Uncertainty for Ontario

Ontario now has a majority government that believes in neither climate change nor abortion rights, has no fiscal policy, but is committed to $1 beer.

Doug Ford, the new premier of the Progressive Conservative Party (PC) has laid out a platform that is vague and opaque. Many people are therefore concerned about what his premiership will actually mean for the province. He’s made very few specific promises, and those he has made are obscure and lack detail.

Nothing matters more to Ontario’s finances than education and health because these two ministries comprise roughly 60 percent of government spending. The only promises formulated through the PC campaign were a 75-percent tax credit for child-care costs and 15,000 new long-term care beds over the next five years – which will eventually cost close to $1-billion annually. All while promising to remove the sex education curriculum in schools that was implemented by the Liberal Party.

The party did not reveal how they plan to fund these promises, which is ultimately going to add to Ontario’s plummeting debt. This is problematic because with a net debt-to-GDP ratio of 38 percent, Ontario’s burden is already sky high.
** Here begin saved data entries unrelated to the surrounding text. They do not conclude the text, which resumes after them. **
## monoclinic CuPdCl6 (No. 12)
HSE06 results
calculated least direct gap: 1.28 eV

## Cs2MgBe2S4 (C2/m)
HSE06 results
calculated least direct gap: 3.81 eV
calculated band gap with spin-orbit coupling: 3.80 eV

Calculated properties

According to rev-vdW-DF2//r²SCAN+rVV10, the reaction O-Zr(C5H5)(NMe2)2* + NH3 → O-Zr(C5H5)(NH2)(NMe2)* + HNMe2 (co-reactant's ligand exchange; following O-H* + ZrCp(NMe2)3 → O-Zr(C5H5)(NMe2)2* + HNMe2; the grafted Zr is bonded to one O of the surface) on α-cristobalite SiO2(101) with 4.9 single silanols per nm² (1.63 nm² cell) (remark: r2SCAN+rVV10 missed its lab check on barriers; a barrierless path may exist; a higher saddle may lie on the way; a lower path may exist; other bonds change too) has an Ea from an intermediate of 1.25 eV, a ΔETS with reactants at infinite separation as reference of -0.04 eV, a reverse activation barrier with an intermediate as starting state of 0.29 eV and an overall kinetic barrier for reaction and desorption (largest cumulative climb between any state and a later one) of 1.53 eV.

According to rev-vdW-DF2//r²SCAN+rVV10, the etch step (*Si)SiCl3 + Cl2(g) → *SiCl + SiCl4(g) (Cl2 breaking the last Si-Si back bond) on Si(111) whose top-layer Si atoms each carry one H (1.15 nm² surface cell) (remark: r2SCAN+rVV10 missed its lab check on barriers; a lower path may exist) has an intrinsic activation energy (relative to the adsorbed reactant) of 1.02 eV, a saddle-point energy relative to the separated reactants of 0.74 eV, a reverse activation energy from the adsorbed products of 3.90 eV and an overall barrier height with desorption, max(Ej − Ei) for state j after state i of 1.02 eV.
First-principles data

* SnBr2 [P6_3/m], (10-10) facet, t_film = 14.3 Å: GGA-PBEsol surface energy 0.07 J/m^2
* Zn3SSe2 [Cm], neutral selenium vacancy (VSe) (site 4 of 4), 36-site supercell, all Δμ = 0 relative to the elemental phases: PBEsol+D3(BJ) (remark: doubtful: it includes the strain energy of another functional's geometry) ΔEf 4.40 eV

Computed values

| Compound | Symmetry | System | Functional | Remark | Electron effective mass [m_e] |
|---|---|---|---|---|---|
| Mg2GeSiSb4 | I-4 | - | r2SCAN | - | 0.38 |
| Cd2Si2P3Bi | C2 | - | r2SCAN | - | 0.17 |
| BiSbO4 | Cm | - | PBEsol | - | 1.03 |
| In4Se3S | R3m | - | HSE06+D3(BJ) | - | 0.13 |
| Sn2Pb3MgTe6 | C2/m | - | r2SCAN | doubtful | 0.21 |
| ScInSe2 | P63/mmc | - | HSE03 | - | 0.37 |
| CdCu2SiTe3Se | Cm | - | AK13 | - | 0.29 |
| ZnCd2Mg3Te6 | P3m1 | - | optB86b-vdW | - | 0.12 |
| Li4NCl | R-3m | (0001) in-plane biaxial strain of +1%, no out-of-plane cell relaxation | GLLB-SC | doubtful | 0.46 |
| Cd5SSe4 | I-4m2 | - | LDA | - | 0.05 |
| Rb2SeBr4 | I4/mmm | - | SG4 | - | 0.71 |
| Ba2SrAs2O8 | R-3m | - | WC | - | 0.40 |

First-principles data

compound	symmetry	system	method	remark	enthalpy of solution from the pure element [eV]
monoclinic Pd7 Se2	P21/c, #14	V at infinite dilution	r2SCAN meta-GGA	it replaces Se; with a chemical potential of -0.8 eV for the replaced atom	-0.63
cubic Ge1 Ir1 Mn3	P213, #198	As at infinite dilution	r2SCAN meta-GGA	it replaces Ge; with a chemical potential of -0.21 eV for the replaced atom	0.06
Nb3B3C	Cmcm	dilute Sb solute	r2SCAN meta-GGA	it replaces Nb; with a chemical potential of -1.38 eV for the replaced atom	5.08
orthorhombic La1 Ni1 Sn1	Pnma, #62	Y at infinite dilution	r2SCAN meta-GGA	it replaces La; with a chemical potential of -0.94 eV for the replaced atom	-0.89
tetragonal Ag2 Ba1 Sn2	I4/mmm, #139	Mn at infinite dilution	r2SCAN meta-GGA	it replaces Ag; with a chemical potential of -0.04 eV for the replaced atom	0.12
La3Ir3O11	Pn-3	dilute Bi solute	r2SCAN meta-GGA	it replaces La; with a chemical potential of -7.81 eV for the replaced atom	-1.93
C49 zirconium disilicide	-	Ge at infinite dilution	r2SCAN meta-GGA	it replaces Si; with a chemical potential of -0.01 eV for the replaced atom	0.06
B1 yttrium arsenide	-	Cu at infinite dilution	r2SCAN meta-GGA	it replaces As; with a chemical potential of -3.63 eV for the replaced atom	0.26
tetragonal La3 N6 V2	I4/mmm, #139	Ir at infinite dilution	r2SCAN meta-GGA	it replaces V; with a chemical potential of -2.29 eV for the replaced atom	0.81
MgZr5N6	C2/m	dilute P solute	r2SCAN meta-GGA	it replaces N; with a chemical potential of -2.79 eV for the replaced atom	0.53
fluorite-type purple plague	-	Cu at infinite dilution	r2SCAN meta-GGA	it replaces Au; with a chemical potential of -1.45 eV for the replaced atom	-0.58
titanium nitride (TiN)	-	In at infinite dilution	r2SCAN meta-GGA	it replaces Ti; with a chemical potential of -2.86 eV for the replaced atom	3.08
cubic Mo1 W1	Fd-3m, #227	Cu at infinite dilution	r2SCAN meta-GGA	it replaces Mo; with a chemical potential of 0.0 eV for the replaced atom	1.32
orthorhombic nickel germanide	-	Rh at infinite dilution	r2SCAN meta-GGA	it replaces Ni; with a chemical potential of -0.53 eV for the replaced atom	-1.14
α-SnO	P4/nmm	dilute Cu solute	r2SCAN+rVV10	it replaces Sn; with a chemical potential of 0.0 eV for the replaced atom	1.79
Nb2AlC MAX phase	P63/mmc, #194	Sn at infinite dilution	r2SCAN meta-GGA	it replaces Al; with a chemical potential of -0.49 eV for the replaced atom	-0.15
rock-salt TiC	Fm-3m	dilute Si solute	r2SCAN meta-GGA	it replaces Ti; with a chemical potential of -1.96 eV for the replaced atom	2.49
orthorhombic B3 Nb2	Cmcm, #63	dilute C_B	r2SCAN meta-GGA	with a chemical potential of -0.56 eV for the replaced atom	1.54
orthorhombic Co3 Ga2 Ge1	Cmmm, #65	Fe at infinite dilution	r2SCAN meta-GGA	it replaces Ge; with a chemical potential of -0.21 eV for the replaced atom	-1.04
chalcopyrite CuInSe2	I-42d	dilute Te solute	r2SCAN meta-GGA	it replaces Se; with a chemical potential of -0.87 eV for the replaced atom	-0.36
δ-AuSn	P63/mmc	dilute Pt solute	r2SCAN meta-GGA	it replaces Au; with a chemical potential of -0.21 eV for the replaced atom	-1.10
cubic N7 O1 Ti8	Fm-3m, #225	Si at infinite dilution	r2SCAN meta-GGA	it replaces Ti; with a chemical potential of -1.0 eV for the replaced atom	2.89
cubic C3 N1 Ta4	Pm-3m, #221	Ge at infinite dilution	r2SCAN meta-GGA	it replaces Ta; with a chemical potential of -1.38 eV for the replaced atom	2.80
rhombohedral In3 Te4	R-3m, #166	Mo at infinite dilution	r2SCAN+rVV10	it replaces In; with a chemical potential of -0.52 eV for the replaced atom	0.67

Calculations on tetragonal AgIn$_3$ (P4/mmm) with PBE yield an E$_{form}$ of 0.01 eV atom⁻¹. Calculations on orthorhombic FeNiB (Fmmm) with PBE yield an E$_{form}$ of -0.25 eV atom⁻¹. With PBEsol, we obtain for orthorhombic Sc$_2$In$_3$AlN$_6$ (Pmm2) (pressure: 4 GPa) a hole effective mass (harmonic mean over directions) of 0.474 m_0. Calculations on tetragonal CoNbF$_6$ (P4$_2$/mcm) with r2SCAN yield a total magnetic moment per atom of 0.50 μ_B/atom. Calculations on tetragonal MnGa (P4/mmm) (cell parameters taken from TiGa) with WC yield a DOS within ~0.2 eV of E$_F$ of 0.613 states/eV per atom, a mean Fermi speed of 4.322 10⁵ m/s, a spin polarisation of the electronic states near the Fermi level of -31.63 % and a largest atomic spin magnetic moment of 2.954 μB. Calculations on triclinic LuAgV$_4$O$_{12}$ (P$\bar{1}$) with PBEsol (remark: doubtful) yield an effective mass of electrons of 2.59 m_0. Calculations on rhombohedral TiMoN$_2$ (R$\bar{3}$m) (pressure: 3 GPa) with PBE yield a theoretical band gap of 0.00 eV. With r2SCAN, we obtain for W2MoS9 (Cmmm) (at 1 GPa) a unit cell dimension a of 9.025 Å, a cell parameter along the b axis of 15.62 Å, a c lattice constant of 4.641 Å, a density of 3.817 g/cm3, a mean NN distance of 2.324 Å and a minimum first-shell distance around Mo of 2.321 Å.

The only things we can examine with any certainty are Ford’s initiatives to take carbon taxing to the Supreme Court and to cut taxes. Even when it comes to taxes and fiscal policies, Ford has never actually outlined any plans. Despite promising nearly $10 billion in new spending, the party refused to say whether these will be funded with debt.

The NDP were at least upfront about their intentions. Although they planned to spend heavily, they promised to raise taxes to cover some of it. The rest would have come from adding to the debt, but they were not scared of that.

Ontario residents have no idea what a budget will look like, are unclear on specifically what changes will be made to tax rates, and have a premier who has made clear his ignorance of economics by repeatedly touting a reduction in taxes, lower gas and sales prices, while also promising not to incur layoffs or other consequences.

It seems our province is heading towards a future of social backwardness.

We can already see this with Ford’s cabinet members. In a previous statement, Ford admitted that he would allow those in his caucus to bring forward legislation on abortion, reviving the abortion debate–a topic that should not be debated in a country that has respected a women’s right to choose since the Supreme Court case, R. v. Morgentaler, in 1988. Andrew Lawton, the minister for the status of women once said in a tweet “I was called a misogynist twice today. I’m sure my girlfriend would be the first to say that isn’t the case, when I let her speak.” Along with the minister for the status of women insulting and disrespecting women, he had also insulted the LGBTQ+ community, Muslims, and people of colour. All while this was happening, Doug Ford stood by him through the fire and called him a “good candidate.”

The next few years of uncertainty and hypocrisy cannot be beneficial either for Ontario’s economic stability, or for its residents.